§ Text for analysis:
====================

Hello pocl-developers,

I've had some success implementing part of a new device driver in
pocl, where I'll be running on an x86_64 host and the device will be
ARM-ish based.

I've got a laundry list of questions, but overall it's gone quite
smoothly, and has been a lot of fun.

--------------------------------------------------------------------------------

It seems that cl_device_id.uninit() is never called?

--------------------------------------------------------------------------------

I notice in devices.c:pocl_init_devices(), that there is either an
environment variable:

    device_list = getenv(POCL_DEVICES_ENV);

or a fallback to a hard coded list:

    device_list = <list>;

I was wondering what the thoughts were on adding a device API like
.discover() or .probe() so that the driver can report whether it found
any of its devices ?

i.e. something like:

    pocl_device_types[i].discover();

Also, I've been toying with the idea of having multiple devices of the
same type, e.g. like if you plugged two GPUs into the same board. Any
thoughts on that?

--------------------------------------------------------------------------------

I'm building the host to be staged installed on x86_64, and when I
installed pocl onto my staged system, I've got this ICD file:

    bash$ cat /etc/OpenCL/vendors/pocl.icd
    libpocl.so.1.2.0

yet annoyingly the ICD can't find the pocl lib when it does dlopen()

====================

§ Your objective: According to the pocl message, what does the file /etc/OpenCL/vendors/pocl.icd contain? Please give only its contents.

====================

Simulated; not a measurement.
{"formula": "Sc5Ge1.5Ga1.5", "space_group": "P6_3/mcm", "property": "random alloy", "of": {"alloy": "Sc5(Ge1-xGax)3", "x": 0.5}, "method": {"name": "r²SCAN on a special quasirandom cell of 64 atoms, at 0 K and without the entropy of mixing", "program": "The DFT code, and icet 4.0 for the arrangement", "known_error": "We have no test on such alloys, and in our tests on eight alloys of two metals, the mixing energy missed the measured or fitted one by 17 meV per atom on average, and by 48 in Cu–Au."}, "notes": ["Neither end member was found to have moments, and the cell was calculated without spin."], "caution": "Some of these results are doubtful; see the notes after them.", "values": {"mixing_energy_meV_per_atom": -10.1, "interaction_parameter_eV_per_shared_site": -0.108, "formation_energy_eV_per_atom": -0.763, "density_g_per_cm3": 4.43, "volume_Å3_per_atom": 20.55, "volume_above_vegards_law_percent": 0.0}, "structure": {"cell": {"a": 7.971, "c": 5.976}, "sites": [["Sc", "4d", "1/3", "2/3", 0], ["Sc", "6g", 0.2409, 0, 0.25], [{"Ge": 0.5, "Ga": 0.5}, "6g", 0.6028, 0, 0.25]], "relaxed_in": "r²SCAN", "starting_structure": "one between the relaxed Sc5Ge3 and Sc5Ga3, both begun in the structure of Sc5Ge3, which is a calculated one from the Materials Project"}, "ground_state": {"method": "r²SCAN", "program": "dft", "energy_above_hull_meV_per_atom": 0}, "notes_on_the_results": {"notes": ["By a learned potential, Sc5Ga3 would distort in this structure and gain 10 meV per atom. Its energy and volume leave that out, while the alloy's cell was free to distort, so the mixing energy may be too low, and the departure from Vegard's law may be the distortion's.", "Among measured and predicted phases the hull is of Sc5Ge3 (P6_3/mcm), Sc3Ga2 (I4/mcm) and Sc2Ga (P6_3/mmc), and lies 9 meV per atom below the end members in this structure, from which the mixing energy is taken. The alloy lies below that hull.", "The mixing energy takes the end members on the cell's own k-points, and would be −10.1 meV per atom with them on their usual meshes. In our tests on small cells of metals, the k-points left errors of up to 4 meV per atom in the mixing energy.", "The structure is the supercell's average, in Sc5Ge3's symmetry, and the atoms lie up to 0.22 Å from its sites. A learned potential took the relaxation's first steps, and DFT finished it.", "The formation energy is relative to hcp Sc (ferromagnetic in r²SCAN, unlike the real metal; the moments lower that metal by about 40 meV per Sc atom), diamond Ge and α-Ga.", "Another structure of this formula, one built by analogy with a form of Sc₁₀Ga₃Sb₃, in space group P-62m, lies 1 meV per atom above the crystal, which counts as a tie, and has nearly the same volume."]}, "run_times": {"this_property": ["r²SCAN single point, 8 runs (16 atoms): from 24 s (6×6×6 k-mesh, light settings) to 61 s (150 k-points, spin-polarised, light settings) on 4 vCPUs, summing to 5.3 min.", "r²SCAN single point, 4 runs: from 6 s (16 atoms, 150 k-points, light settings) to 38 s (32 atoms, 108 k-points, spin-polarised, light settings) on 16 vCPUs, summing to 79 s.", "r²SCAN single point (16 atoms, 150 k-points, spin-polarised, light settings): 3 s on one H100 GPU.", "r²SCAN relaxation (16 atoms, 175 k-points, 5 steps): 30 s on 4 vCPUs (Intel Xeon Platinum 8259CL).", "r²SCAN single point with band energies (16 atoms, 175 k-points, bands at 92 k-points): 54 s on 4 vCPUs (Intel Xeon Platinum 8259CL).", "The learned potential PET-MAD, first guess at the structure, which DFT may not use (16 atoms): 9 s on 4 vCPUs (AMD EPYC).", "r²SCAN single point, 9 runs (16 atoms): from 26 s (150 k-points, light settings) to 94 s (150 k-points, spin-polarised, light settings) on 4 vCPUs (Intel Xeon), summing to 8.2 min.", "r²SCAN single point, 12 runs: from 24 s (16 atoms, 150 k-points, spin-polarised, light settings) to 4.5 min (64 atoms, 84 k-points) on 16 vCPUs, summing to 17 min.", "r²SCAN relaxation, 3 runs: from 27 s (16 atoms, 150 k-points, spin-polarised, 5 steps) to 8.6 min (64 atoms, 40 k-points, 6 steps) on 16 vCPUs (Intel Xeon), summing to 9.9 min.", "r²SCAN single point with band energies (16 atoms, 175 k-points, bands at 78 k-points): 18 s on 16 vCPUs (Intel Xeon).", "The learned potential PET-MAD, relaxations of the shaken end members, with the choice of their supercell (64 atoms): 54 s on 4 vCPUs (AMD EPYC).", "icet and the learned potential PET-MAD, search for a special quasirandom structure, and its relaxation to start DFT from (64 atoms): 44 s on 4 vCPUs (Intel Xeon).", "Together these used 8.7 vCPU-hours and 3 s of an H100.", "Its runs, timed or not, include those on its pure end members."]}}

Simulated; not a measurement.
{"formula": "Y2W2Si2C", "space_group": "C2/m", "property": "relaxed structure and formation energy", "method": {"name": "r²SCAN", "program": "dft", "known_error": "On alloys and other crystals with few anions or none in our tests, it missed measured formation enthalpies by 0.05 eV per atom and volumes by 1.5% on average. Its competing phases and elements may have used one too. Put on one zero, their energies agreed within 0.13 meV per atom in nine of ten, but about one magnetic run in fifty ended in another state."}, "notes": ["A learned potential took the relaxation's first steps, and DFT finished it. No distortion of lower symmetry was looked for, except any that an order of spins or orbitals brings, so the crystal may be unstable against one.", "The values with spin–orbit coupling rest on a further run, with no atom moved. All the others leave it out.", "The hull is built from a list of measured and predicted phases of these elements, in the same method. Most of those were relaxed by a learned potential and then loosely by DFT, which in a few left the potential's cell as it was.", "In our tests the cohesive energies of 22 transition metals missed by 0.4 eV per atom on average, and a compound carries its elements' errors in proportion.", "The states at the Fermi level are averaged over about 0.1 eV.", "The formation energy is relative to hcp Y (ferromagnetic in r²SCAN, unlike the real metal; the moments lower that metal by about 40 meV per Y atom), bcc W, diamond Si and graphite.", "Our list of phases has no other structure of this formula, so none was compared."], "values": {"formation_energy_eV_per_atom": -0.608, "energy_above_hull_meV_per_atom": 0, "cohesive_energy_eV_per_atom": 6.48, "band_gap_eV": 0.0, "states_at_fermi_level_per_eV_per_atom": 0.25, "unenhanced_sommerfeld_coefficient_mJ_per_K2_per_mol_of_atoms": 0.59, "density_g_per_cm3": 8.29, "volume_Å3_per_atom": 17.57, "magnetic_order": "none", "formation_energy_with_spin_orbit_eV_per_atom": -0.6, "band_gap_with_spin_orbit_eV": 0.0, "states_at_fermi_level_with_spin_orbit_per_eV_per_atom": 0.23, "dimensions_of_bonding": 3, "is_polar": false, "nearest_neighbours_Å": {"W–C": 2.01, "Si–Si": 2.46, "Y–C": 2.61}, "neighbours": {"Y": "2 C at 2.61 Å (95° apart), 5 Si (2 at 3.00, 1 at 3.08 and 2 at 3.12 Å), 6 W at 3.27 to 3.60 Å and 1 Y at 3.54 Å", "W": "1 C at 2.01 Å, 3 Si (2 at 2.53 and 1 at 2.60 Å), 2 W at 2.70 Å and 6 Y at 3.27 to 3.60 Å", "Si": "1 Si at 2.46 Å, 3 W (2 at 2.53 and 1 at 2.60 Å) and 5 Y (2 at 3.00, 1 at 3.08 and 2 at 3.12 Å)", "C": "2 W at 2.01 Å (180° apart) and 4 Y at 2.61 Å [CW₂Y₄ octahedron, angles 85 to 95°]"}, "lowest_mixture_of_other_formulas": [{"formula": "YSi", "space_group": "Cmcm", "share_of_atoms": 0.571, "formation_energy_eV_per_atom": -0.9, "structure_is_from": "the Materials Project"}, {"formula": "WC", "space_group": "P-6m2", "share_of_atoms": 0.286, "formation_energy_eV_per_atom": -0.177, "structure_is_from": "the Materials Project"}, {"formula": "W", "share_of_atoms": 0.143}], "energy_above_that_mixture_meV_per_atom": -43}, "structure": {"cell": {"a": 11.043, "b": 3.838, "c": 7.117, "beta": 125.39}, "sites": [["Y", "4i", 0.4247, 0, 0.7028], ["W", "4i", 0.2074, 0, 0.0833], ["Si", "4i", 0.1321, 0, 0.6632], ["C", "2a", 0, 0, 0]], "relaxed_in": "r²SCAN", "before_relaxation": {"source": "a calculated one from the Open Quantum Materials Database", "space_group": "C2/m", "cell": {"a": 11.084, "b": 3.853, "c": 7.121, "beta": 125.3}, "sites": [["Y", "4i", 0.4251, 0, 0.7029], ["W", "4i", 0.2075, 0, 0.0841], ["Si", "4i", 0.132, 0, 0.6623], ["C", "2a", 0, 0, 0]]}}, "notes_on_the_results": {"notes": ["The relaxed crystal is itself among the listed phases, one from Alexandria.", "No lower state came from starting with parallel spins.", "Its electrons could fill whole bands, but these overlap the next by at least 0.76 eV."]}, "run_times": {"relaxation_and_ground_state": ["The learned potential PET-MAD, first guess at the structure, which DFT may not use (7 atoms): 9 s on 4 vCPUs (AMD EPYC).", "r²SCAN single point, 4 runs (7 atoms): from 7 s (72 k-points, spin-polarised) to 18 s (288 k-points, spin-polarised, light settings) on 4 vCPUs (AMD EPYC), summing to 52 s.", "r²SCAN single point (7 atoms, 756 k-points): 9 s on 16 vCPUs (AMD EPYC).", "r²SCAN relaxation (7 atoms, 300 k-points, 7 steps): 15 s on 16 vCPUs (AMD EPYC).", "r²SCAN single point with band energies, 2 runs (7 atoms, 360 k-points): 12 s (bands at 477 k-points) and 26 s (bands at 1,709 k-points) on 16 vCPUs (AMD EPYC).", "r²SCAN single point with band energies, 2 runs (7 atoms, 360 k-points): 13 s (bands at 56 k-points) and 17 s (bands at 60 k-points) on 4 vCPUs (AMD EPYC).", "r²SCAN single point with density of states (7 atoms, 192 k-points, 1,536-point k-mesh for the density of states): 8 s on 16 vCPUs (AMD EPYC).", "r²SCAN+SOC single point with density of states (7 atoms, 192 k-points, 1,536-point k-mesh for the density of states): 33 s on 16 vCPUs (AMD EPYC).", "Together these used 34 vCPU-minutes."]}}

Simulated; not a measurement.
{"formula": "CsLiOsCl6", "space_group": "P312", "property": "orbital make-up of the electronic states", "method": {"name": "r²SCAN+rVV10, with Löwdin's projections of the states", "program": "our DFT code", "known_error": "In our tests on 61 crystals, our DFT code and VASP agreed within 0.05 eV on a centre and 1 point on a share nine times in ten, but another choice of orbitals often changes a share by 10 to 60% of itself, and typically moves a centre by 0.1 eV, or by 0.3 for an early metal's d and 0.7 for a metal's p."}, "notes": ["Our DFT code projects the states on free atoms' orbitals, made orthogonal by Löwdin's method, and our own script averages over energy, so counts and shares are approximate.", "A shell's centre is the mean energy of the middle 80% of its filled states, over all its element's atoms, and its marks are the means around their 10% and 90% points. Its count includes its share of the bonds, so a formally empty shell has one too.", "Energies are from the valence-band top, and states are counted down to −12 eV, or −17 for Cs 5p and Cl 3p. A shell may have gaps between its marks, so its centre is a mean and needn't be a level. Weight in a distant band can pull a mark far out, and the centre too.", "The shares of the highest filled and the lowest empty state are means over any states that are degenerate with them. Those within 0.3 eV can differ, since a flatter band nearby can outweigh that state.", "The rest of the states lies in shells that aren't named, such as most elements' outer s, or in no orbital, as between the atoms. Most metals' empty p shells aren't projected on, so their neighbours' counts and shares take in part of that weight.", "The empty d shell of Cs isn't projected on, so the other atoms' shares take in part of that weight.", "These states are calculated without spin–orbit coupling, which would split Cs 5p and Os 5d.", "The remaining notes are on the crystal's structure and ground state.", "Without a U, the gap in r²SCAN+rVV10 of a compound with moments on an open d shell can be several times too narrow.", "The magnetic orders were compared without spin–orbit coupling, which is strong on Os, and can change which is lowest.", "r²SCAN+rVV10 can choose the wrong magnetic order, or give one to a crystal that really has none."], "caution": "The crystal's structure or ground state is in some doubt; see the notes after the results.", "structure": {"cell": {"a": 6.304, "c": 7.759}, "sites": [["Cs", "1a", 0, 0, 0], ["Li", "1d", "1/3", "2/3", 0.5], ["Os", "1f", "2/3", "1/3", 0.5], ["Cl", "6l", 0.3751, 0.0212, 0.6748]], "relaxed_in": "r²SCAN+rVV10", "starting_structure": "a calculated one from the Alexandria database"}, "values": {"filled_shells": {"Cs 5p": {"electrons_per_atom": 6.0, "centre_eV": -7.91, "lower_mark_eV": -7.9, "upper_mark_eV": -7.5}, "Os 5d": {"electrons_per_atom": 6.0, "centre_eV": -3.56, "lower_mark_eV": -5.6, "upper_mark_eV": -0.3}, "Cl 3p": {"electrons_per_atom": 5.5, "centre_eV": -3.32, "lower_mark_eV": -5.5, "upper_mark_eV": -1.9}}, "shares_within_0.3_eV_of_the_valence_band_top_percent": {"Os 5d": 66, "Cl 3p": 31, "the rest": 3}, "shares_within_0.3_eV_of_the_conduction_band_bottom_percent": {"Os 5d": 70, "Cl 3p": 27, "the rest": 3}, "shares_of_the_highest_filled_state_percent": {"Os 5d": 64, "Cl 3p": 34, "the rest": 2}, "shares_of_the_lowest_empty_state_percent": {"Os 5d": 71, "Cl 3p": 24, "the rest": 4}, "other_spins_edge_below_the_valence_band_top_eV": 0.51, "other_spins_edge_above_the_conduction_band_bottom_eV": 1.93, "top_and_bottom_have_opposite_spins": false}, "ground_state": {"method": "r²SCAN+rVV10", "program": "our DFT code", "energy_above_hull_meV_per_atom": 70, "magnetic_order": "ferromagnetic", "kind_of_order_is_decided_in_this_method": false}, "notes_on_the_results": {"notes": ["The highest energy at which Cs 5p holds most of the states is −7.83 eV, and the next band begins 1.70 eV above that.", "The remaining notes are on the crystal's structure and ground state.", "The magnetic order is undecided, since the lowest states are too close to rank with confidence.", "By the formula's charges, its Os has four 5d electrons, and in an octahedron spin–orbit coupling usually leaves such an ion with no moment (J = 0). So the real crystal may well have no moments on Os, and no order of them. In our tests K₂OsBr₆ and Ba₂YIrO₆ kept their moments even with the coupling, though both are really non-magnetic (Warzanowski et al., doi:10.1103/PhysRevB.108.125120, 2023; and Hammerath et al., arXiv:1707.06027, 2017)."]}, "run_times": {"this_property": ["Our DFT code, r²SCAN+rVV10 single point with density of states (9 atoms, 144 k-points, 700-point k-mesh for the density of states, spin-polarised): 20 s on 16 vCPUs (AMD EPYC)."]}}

====================

§ Finished exercise: libpocl.so.1.2.0